* [THE PROBLEM]
Use the email exchange on carbon equivalents to answer these questions.
1. Below what carbon equivalent are steels typically easy to weld?
2. In the AWS D1.1 formula, by what number is the sum of Ni and Cu divided?
3. At what time on 28 April 2010 was the original message sent?

* [TEXT SEGMENT]
-------

Wednesday, April 28, 2010

RE: [MW:4977] Carbone Equ.

Dear Tamer,

 

Carbon equivalents (CE) seek to account for the sum of the effects of the several elements present in steel on its hardenability, and thus the susceptibility of a weld to cracking. It calculates the steel’s potential to form martensite or strengthening carbides based upon the steel chemistry. The higher the carbon equivalent, the harder the steel becomes and more prone to cracking upon cooling. Steels with carbon equivalents (CE) less than 0.4 percent are typically easy to weld and welded without special welding methods.

 

Different codes/ Standards/ literature specify different formulae for calculating CE. Most widely followed is AWS D1.1 which is as follows

 

CE = C + (Mn + Si)/6 + (Cr + Mo + V)/5 + (Ni+Cu)/15

 

However, Hardnability can be also controlled by pre-heating and thereby reducing the cooling rate and preventing the formation of martensite

Regards,
Rupesh A. Jambhale
Inspection Department,
Oil, Gas & Petrochemical Division,
Mott MacDonalds Consultants ( I) Pvt Ltd., Mumbai



-----Original Message-----
From: materials-welding@googlegroups.com [mailto:materials-welding@googlegroups.com] On Behalf Of tamer said
Sent: 28 April 2010 13:53
To: materials-welding@googlegroups.com
Subject: [MW:4974] Carbone Equ.

Why CE calcuations is essential ???
is it for corrosin or weldiability.
thx


     


______________________________________________________________________
This email has been scanned by the MessageLabs Email Security System.

-------

* [RECORD SET]

Computed values

1. orthorhombic manganese indium chromium sulfide (MnInCrS4) (Imma): r2SCAN (remark: without LO-TO splitting) ω_max(Γ) 358 cm-1
2. orthorhombic potassium sodium aluminum arsenide (K2NaAlAs2) (Ibam): r2SCAN+rVV10 shortest Al–As distance 2.53 Å, shortest Na–As distance 2.92 Å, shortest K–As distance 3.34 Å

the aqueous cleavage of the Si-C bond of Si(OH)3-CH2SiH3 (a cluster model of SiC or SiCO) by HF with H3O⁺, 3 further explicit waters, etchant at 1 mol/L, its parts already together, dissociative path; ωB97M-V/SMD//B3LYP-D4 (remark: this method missed its lab check); electronic energy of the reactant complex relative to the separated reactants: -43.8 kJ/mol; electronic energy of the first transition state relative to the separated reactants (H transfer): 86.6 kJ/mol; electronic energy of the first intermediate relative to the separated reactants (with the bond whole): 68.7 kJ/mol; electronic energy of the second intermediate relative to the separated reactants (with the bond broken and nothing in its place): 59.1 kJ/mol; electronic energy of the product complex relative to the separated reactants: -149.6 kJ/mol
aqueous oxidation of the Si-H bond of Si(OSiH3)3-H (a cluster model of silicon's native oxide) by peracetic acid, 1 M etchant, +3 explicit H2O, multi-step oxidation; ωB97M-V/SMD//B3LYP-D4 (remark: this method missed its lab check); electronic energy of the reactant complex relative to the separated reactants: -38.9 kJ/mol; electronic energy of the first transition state relative to the separated reactants (Si-O forms and H transfer): 9.4 kJ/mol; electronic energy of the intermediate relative to the separated reactants (adduct): 1.7 kJ/mol; electronic energy of the second transition state relative to the separated reactants (H-O forms, Si-H breaks, O-O breaks and H transfer): 39.3 kJ/mol; electronic energy of the product complex relative to the separated reactants: -503.3 kJ/mol
F⁻-induced scission of the Hf–O bond of HfF₃-OSi(OH)₃ (a model cluster for Hf silicate) in water, 3 extra explicit H2O, [etchant] = 1 M, incoming ligand coordinates to the metal first; ωB97M-V/SMD//B3LYP-D4 (remark: this method missed its lab check; includes the metal's uptake of water; the metal may hold too few waters; forms with a further bridge, which can be much lower, were left out); electronic energy of the reactant complex relative to the separated reactants: -184.8 kJ/mol; electronic energy of the first transition state relative to the separated reactants (Hf-F forms): -154.4 kJ/mol; electronic energy of the first intermediate relative to the separated reactants (with the bond whole and a new group other than water on the metal): -209.9 kJ/mol; electronic energy of the second transition state relative to the separated reactants (2 H transfers): -159.3 kJ/mol; electronic energy of the second intermediate relative to the separated reactants (with the bond whole and a new group other than water on the metal): -175.7 kJ/mol; electronic energy of the product complex relative to the separated reactants: -183.5 kJ/mol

Calculated properties

Q: What does HSE06 hybrid DFT give for K2NaH2F in Cm?
A: The calculated band gap is 4.39 eV.

Q: What does DFT (PBEsol) give for SrCaO4 in C2?
A: The lowest optical phonon at the zone centre (negative if imaginary) is 130.8 cm⁻¹, the mean electronic relative permittivity is 3.454, the mean lattice thermal conductivity at 300 K is 5.533 W/(m K), the mean lattice thermal conductivity at 300 K with a single isotope of each element is 5.553 W/(m K) and the long-wavelength refractive index (mean over directions) is 1.859.

Q: What does DFT (PBEsol) give for WMoPt4 in P4/mmm (+1.6% uniaxial strain along [001]) (remark: without LO-TO splitting)?
A: The top optical phonon is 232 cm-1.

Task: estimate the rVV10 result for ZnWS4 in P2/c.
Answer: volume 21.2 Å³/atom

Q: What does vdW-DF-C09 give for InGaB2N4 in Amm2?
A: The mean electron mass is 0.28 m_e.

Task: estimate the PBEsol+DMFT result for Ti4ZrN4 in I4/m (on the lattice of Hf4ZrN4).
Answer: largest lasting moment of a d shell in the paramagnet 0.120 μB, largest instantaneous moment of a d shell 1.472 μB and mass enhancement of the quasiparticles 1.169

Task: estimate the r2SCAN meta-GGA result for ZrIrAgAl in F-43m.
Answer: lowest optical phonon at the zone centre (negative if imaginary) 74.28 cm⁻¹

Task: estimate the rev-vdW-DF2 result for Mg4Mn4Si3Ge in I4mm (under uniaxial strain of +0.5% in the [110] direction) (remark: not the ground state; doubtful: the result may owe much to the strain of another method's geometry).
Answer: density of states within about 0.4 eV of the Fermi level 0.604 states/eV per atom, spin polarisation near the Fermi level -18.22 % and largest spin moment on one atom 2.098 μB

Task: estimate the r2SCAN meta-GGA result for MoRu3 in Pmm2.
Answer: volume 14.0 Å³/atom

Q: What does r2SCAN meta-GGA give for Na2MgSiTe4 in I-4 (remark: doubtful: it relaxed to a cell whose proportions differ from the given one's by over 8%)?
A: The lowest optical phonon at the zone centre (negative if imaginary) is 34.61 cm⁻¹.

Experimentally, Cs2PtCl6 (Fm-3m) has an optical gap of 2.16 eV (powder).
Task: estimate the DFT (PBEsol) result for vacancy-ordered double perovskite cesium hexachloroplatinate(IV).
Answer: calculated smallest direct gap 1.938 eV

Q: What does SevenNet-0+D3(BJ) (machine-learned potential) give for Na2Al2S3Te in C2?
A: The energy of formation is -1.14 eV/atom.

Q: What does DFT (PBEsol) give for MgGa2Ge in P4/mmm?
A: The density of states within about 0.2 eV of the Fermi level is 0.423 states/eV per atom, the shear modulus (Hill average) is 10.02 GPa, the Young's modulus (Hill average) is 28.49 GPa, the elastic constant C11 is 68.43 GPa, the elastic constant C12 is 52.83 GPa and the elastic constant C13 is 57.97 GPa.

Q: What does PET-OMAD-S (machine-learned potential) give for InAl5As3P3 in P3m1 (-2% equibiaxial strain in (0001)) (remark: without LO-TO splitting)?
A: The top optical phonon is 451 cm-1.

Task: estimate the r2SCAN+rVV10 result for Si2Se3 in R-3m.
Answer: volume 20.7 Å³/atom

Q: What does PBEsol+DMFT give for Mo3Ge2Sn in P3m1?
A: The largest lasting moment of a d shell in the paramagnet is 2.018 μB and the largest instantaneous moment of a d shell is 2.685 μB.

Q: What does DFT (PBEsol) give for Cu4Si in I-42m (remark: without LO-TO splitting)?
A: The top optical phonon is 453 cm-1.

Q: What does r2SCAN meta-GGA give for MgZn3S2Te2 in C2 (under uniaxial strain of -1.6% in the [100] direction)?
A: The calculated band gap is 2.18 eV.

Task: estimate the HSE06 hybrid DFT result for Nb2RuMo4 in R3m.
Answer: density of states within about 0.2 eV of the Fermi level 0.471 states/eV per atom

Q: What does DFT (PBEsol) give for AgAu2SF2 in Immm?
A: The volume is 16.8 Å³/atom.

Task: estimate the PET-OMAD-S (machine-learned potential) result for wurtzite indium monophosphide (+3% shear deformation between [11-20] and [0001]).
Answer: lowest optical phonon at the zone centre (negative if imaginary) 52.80 cm⁻¹

Task: estimate the SevenNet-0 (machine-learned potential) result for Sc6Sn2C in Fm-3m (remark: without LO-TO splitting).
Answer: top optical phonon 386 cm-1

Task: estimate the HSE06 hybrid DFT result for CsBeP in P-6m2.
Answer: calculated band gap 1.49 eV

Task: estimate the r2SCAN meta-GGA result for CsLuS2 in P63/mmc.
Answer: energy of formation -2.11 eV/atom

-------

* [WRITTEN SOLUTION]
1. 0.4 percent
2. 15
3. 13:53